▸ Problem to solve: Copy all lines in the data that contain the string "density".

(Collected data)
┄┄┄┄┄┄
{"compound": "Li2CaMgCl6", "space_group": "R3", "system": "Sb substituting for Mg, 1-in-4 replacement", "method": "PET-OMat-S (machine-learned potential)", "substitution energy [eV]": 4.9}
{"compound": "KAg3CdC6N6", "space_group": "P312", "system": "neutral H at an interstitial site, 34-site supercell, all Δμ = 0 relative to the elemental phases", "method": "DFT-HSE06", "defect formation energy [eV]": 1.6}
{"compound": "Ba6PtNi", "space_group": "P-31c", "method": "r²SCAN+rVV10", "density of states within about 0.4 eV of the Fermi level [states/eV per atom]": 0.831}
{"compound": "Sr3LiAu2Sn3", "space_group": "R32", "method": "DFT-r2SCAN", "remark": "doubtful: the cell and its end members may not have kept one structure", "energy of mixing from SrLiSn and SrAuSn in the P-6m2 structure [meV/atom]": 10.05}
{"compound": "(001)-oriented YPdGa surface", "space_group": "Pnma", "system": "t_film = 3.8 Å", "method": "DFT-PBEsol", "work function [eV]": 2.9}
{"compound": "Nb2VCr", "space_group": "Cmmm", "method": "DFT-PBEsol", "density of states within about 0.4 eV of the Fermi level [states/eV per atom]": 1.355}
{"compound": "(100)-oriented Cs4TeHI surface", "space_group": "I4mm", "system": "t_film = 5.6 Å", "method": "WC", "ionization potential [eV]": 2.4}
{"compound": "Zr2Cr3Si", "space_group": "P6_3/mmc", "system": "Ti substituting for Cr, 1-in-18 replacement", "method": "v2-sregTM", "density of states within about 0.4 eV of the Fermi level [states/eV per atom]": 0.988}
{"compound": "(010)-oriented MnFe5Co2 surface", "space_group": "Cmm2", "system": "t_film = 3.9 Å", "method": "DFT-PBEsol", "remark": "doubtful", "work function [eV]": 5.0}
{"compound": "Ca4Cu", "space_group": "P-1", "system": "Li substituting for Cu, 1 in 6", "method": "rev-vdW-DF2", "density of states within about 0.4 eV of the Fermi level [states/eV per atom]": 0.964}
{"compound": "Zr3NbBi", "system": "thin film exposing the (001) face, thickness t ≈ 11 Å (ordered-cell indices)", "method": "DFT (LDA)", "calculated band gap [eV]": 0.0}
┄┄┄┄┄┄
▸ Reply:
{"compound": "Ba6PtNi", "space_group": "P-31c", "method": "r²SCAN+rVV10", "density of states within about 0.4 eV of the Fermi level [states/eV per atom]": 0.831}
{"compound": "Nb2VCr", "space_group": "Cmmm", "method": "DFT-PBEsol", "density of states within about 0.4 eV of the Fermi level [states/eV per atom]": 1.355}
{"compound": "Zr2Cr3Si", "space_group": "P6_3/mmc", "system": "Ti substituting for Cr, 1-in-18 replacement", "method": "v2-sregTM", "density of states within about 0.4 eV of the Fermi level [states/eV per atom]": 0.988}
{"compound": "Ca4Cu", "space_group": "P-1", "system": "Li substituting for Cu, 1 in 6", "method": "rev-vdW-DF2", "density of states within about 0.4 eV of the Fermi level [states/eV per atom]": 0.964}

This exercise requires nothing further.